THE TASK >> Print the complete listing so that it matches the original exactly.

INPUT DATA: Begin

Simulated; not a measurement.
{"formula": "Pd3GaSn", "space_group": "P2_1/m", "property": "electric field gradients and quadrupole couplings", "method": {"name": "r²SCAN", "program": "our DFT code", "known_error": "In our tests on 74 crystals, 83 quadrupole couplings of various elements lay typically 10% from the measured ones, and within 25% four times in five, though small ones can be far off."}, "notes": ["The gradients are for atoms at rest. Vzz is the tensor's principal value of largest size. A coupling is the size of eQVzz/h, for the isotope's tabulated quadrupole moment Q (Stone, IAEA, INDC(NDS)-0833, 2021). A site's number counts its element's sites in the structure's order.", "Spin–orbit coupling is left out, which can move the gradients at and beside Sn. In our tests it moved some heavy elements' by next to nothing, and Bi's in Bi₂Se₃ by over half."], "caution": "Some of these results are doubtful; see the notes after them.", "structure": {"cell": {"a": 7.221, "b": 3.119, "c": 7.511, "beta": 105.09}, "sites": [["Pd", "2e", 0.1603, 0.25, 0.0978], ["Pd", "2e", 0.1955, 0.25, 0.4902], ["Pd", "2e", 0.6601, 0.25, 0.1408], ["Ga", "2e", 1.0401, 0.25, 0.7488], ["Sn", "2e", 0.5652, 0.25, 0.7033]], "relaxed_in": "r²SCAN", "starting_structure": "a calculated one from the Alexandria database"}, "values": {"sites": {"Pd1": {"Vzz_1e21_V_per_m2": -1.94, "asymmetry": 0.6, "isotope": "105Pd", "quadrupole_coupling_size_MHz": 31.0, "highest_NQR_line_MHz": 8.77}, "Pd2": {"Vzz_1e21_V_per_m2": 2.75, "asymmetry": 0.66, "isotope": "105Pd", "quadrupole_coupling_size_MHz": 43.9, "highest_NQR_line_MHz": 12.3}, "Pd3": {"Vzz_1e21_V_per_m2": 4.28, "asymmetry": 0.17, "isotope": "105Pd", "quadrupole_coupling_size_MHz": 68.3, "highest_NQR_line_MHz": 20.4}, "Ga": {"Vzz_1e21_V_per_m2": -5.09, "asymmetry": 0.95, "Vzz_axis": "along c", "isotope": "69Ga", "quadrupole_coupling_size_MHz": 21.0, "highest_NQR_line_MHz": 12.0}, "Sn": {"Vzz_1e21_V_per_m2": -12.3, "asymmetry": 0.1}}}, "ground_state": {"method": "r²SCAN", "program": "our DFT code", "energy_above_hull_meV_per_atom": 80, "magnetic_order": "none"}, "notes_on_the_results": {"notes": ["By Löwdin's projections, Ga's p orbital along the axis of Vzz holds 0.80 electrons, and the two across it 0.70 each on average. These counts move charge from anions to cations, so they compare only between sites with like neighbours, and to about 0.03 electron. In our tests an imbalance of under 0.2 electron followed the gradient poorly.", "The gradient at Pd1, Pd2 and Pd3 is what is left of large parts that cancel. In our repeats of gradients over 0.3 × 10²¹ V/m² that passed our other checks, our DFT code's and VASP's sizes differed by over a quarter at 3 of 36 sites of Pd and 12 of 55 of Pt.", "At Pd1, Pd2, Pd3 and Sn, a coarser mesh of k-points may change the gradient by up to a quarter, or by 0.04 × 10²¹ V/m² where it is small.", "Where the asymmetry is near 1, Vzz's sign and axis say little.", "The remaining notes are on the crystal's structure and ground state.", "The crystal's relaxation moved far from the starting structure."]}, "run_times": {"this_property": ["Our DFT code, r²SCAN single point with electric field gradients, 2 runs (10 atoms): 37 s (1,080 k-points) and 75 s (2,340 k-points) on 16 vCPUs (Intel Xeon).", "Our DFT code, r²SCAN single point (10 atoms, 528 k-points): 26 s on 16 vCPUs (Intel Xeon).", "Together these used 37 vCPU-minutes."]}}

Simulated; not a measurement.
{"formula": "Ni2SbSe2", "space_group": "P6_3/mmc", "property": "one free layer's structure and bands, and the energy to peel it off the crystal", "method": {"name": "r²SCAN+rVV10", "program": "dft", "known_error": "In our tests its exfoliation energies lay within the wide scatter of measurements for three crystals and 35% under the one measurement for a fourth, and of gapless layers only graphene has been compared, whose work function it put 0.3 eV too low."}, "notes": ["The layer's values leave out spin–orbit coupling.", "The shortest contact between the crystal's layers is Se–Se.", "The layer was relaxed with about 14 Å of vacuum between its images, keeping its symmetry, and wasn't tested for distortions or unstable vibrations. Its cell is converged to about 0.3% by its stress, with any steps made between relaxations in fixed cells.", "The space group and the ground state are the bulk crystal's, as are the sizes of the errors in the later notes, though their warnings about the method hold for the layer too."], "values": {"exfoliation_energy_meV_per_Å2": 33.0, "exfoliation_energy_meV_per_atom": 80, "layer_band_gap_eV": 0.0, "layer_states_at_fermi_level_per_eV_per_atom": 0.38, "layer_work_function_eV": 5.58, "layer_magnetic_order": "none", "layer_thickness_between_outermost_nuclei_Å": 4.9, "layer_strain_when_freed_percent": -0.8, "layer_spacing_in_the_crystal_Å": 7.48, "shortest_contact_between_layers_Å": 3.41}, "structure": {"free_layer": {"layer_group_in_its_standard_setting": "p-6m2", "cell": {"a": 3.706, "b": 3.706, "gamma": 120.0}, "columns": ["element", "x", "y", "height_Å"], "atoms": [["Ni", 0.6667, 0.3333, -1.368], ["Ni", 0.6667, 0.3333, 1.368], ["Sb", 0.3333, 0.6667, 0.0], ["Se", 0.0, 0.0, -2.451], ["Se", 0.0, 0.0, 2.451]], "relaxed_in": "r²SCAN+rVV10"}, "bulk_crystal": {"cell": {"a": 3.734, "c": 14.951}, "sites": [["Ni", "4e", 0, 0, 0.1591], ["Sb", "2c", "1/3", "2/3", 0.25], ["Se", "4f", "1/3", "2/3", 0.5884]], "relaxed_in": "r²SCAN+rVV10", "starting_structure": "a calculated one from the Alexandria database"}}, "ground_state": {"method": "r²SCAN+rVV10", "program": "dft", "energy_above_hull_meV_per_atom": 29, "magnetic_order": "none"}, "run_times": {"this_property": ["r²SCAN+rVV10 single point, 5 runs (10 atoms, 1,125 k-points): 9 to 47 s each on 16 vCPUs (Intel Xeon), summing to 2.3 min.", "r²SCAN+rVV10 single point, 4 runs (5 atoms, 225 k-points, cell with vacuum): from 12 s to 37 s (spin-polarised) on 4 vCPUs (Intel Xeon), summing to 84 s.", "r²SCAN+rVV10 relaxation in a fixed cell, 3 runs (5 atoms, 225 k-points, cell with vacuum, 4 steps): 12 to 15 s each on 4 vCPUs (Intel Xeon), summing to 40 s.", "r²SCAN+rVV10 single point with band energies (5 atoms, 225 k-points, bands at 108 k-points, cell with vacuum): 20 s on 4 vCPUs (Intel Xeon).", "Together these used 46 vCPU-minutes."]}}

INPUT DATA: End

ANSWER TO THIS EXERCISE >>
Simulated; not a measurement.
{"formula": "Pd3GaSn", "space_group": "P2_1/m", "property": "electric field gradients and quadrupole couplings", "method": {"name": "r²SCAN", "program": "our DFT code", "known_error": "In our tests on 74 crystals, 83 quadrupole couplings of various elements lay typically 10% from the measured ones, and within 25% four times in five, though small ones can be far off."}, "notes": ["The gradients are for atoms at rest. Vzz is the tensor's principal value of largest size. A coupling is the size of eQVzz/h, for the isotope's tabulated quadrupole moment Q (Stone, IAEA, INDC(NDS)-0833, 2021). A site's number counts its element's sites in the structure's order.", "Spin–orbit coupling is left out, which can move the gradients at and beside Sn. In our tests it moved some heavy elements' by next to nothing, and Bi's in Bi₂Se₃ by over half."], "caution": "Some of these results are doubtful; see the notes after them.", "structure": {"cell": {"a": 7.221, "b": 3.119, "c": 7.511, "beta": 105.09}, "sites": [["Pd", "2e", 0.1603, 0.25, 0.0978], ["Pd", "2e", 0.1955, 0.25, 0.4902], ["Pd", "2e", 0.6601, 0.25, 0.1408], ["Ga", "2e", 1.0401, 0.25, 0.7488], ["Sn", "2e", 0.5652, 0.25, 0.7033]], "relaxed_in": "r²SCAN", "starting_structure": "a calculated one from the Alexandria database"}, "values": {"sites": {"Pd1": {"Vzz_1e21_V_per_m2": -1.94, "asymmetry": 0.6, "isotope": "105Pd", "quadrupole_coupling_size_MHz": 31.0, "highest_NQR_line_MHz": 8.77}, "Pd2": {"Vzz_1e21_V_per_m2": 2.75, "asymmetry": 0.66, "isotope": "105Pd", "quadrupole_coupling_size_MHz": 43.9, "highest_NQR_line_MHz": 12.3}, "Pd3": {"Vzz_1e21_V_per_m2": 4.28, "asymmetry": 0.17, "isotope": "105Pd", "quadrupole_coupling_size_MHz": 68.3, "highest_NQR_line_MHz": 20.4}, "Ga": {"Vzz_1e21_V_per_m2": -5.09, "asymmetry": 0.95, "Vzz_axis": "along c", "isotope": "69Ga", "quadrupole_coupling_size_MHz": 21.0, "highest_NQR_line_MHz": 12.0}, "Sn": {"Vzz_1e21_V_per_m2": -12.3, "asymmetry": 0.1}}}, "ground_state": {"method": "r²SCAN", "program": "our DFT code", "energy_above_hull_meV_per_atom": 80, "magnetic_order": "none"}, "notes_on_the_results": {"notes": ["By Löwdin's projections, Ga's p orbital along the axis of Vzz holds 0.80 electrons, and the two across it 0.70 each on average. These counts move charge from anions to cations, so they compare only between sites with like neighbours, and to about 0.03 electron. In our tests an imbalance of under 0.2 electron followed the gradient poorly.", "The gradient at Pd1, Pd2 and Pd3 is what is left of large parts that cancel. In our repeats of gradients over 0.3 × 10²¹ V/m² that passed our other checks, our DFT code's and VASP's sizes differed by over a quarter at 3 of 36 sites of Pd and 12 of 55 of Pt.", "At Pd1, Pd2, Pd3 and Sn, a coarser mesh of k-points may change the gradient by up to a quarter, or by 0.04 × 10²¹ V/m² where it is small.", "Where the asymmetry is near 1, Vzz's sign and axis say little.", "The remaining notes are on the crystal's structure and ground state.", "The crystal's relaxation moved far from the starting structure."]}, "run_times": {"this_property": ["Our DFT code, r²SCAN single point with electric field gradients, 2 runs (10 atoms): 37 s (1,080 k-points) and 75 s (2,340 k-points) on 16 vCPUs (Intel Xeon).", "Our DFT code, r²SCAN single point (10 atoms, 528 k-points): 26 s on 16 vCPUs (Intel Xeon).", "Together these used 37 vCPU-minutes."]}}

Simulated; not a measurement.
{"formula": "Ni2SbSe2", "space_group": "P6_3/mmc", "property": "one free layer's structure and bands, and the energy to peel it off the crystal", "method": {"name": "r²SCAN+rVV10", "program": "dft", "known_error": "In our tests its exfoliation energies lay within the wide scatter of measurements for three crystals and 35% under the one measurement for a fourth, and of gapless layers only graphene has been compared, whose work function it put 0.3 eV too low."}, "notes": ["The layer's values leave out spin–orbit coupling.", "The shortest contact between the crystal's layers is Se–Se.", "The layer was relaxed with about 14 Å of vacuum between its images, keeping its symmetry, and wasn't tested for distortions or unstable vibrations. Its cell is converged to about 0.3% by its stress, with any steps made between relaxations in fixed cells.", "The space group and the ground state are the bulk crystal's, as are the sizes of the errors in the later notes, though their warnings about the method hold for the layer too."], "values": {"exfoliation_energy_meV_per_Å2": 33.0, "exfoliation_energy_meV_per_atom": 80, "layer_band_gap_eV": 0.0, "layer_states_at_fermi_level_per_eV_per_atom": 0.38, "layer_work_function_eV": 5.58, "layer_magnetic_order": "none", "layer_thickness_between_outermost_nuclei_Å": 4.9, "layer_strain_when_freed_percent": -0.8, "layer_spacing_in_the_crystal_Å": 7.48, "shortest_contact_between_layers_Å": 3.41}, "structure": {"free_layer": {"layer_group_in_its_standard_setting": "p-6m2", "cell": {"a": 3.706, "b": 3.706, "gamma": 120.0}, "columns": ["element", "x", "y", "height_Å"], "atoms": [["Ni", 0.6667, 0.3333, -1.368], ["Ni", 0.6667, 0.3333, 1.368], ["Sb", 0.3333, 0.6667, 0.0], ["Se", 0.0, 0.0, -2.451], ["Se", 0.0, 0.0, 2.451]], "relaxed_in": "r²SCAN+rVV10"}, "bulk_crystal": {"cell": {"a": 3.734, "c": 14.951}, "sites": [["Ni", "4e", 0, 0, 0.1591], ["Sb", "2c", "1/3", "2/3", 0.25], ["Se", "4f", "1/3", "2/3", 0.5884]], "relaxed_in": "r²SCAN+rVV10", "starting_structure": "a calculated one from the Alexandria database"}}, "ground_state": {"method": "r²SCAN+rVV10", "program": "dft", "energy_above_hull_meV_per_atom": 29, "magnetic_order": "none"}, "run_times": {"this_property": ["r²SCAN+rVV10 single point, 5 runs (10 atoms, 1,125 k-points): 9 to 47 s each on 16 vCPUs (Intel Xeon), summing to 2.3 min.", "r²SCAN+rVV10 single point, 4 runs (5 atoms, 225 k-points, cell with vacuum): from 12 s to 37 s (spin-polarised) on 4 vCPUs (Intel Xeon), summing to 84 s.", "r²SCAN+rVV10 relaxation in a fixed cell, 3 runs (5 atoms, 225 k-points, cell with vacuum, 4 steps): 12 to 15 s each on 4 vCPUs (Intel Xeon), summing to 40 s.", "r²SCAN+rVV10 single point with band energies (5 atoms, 225 k-points, bands at 108 k-points, cell with vacuum): 20 s on 4 vCPUs (Intel Xeon).", "Together these used 46 vCPU-minutes."]}}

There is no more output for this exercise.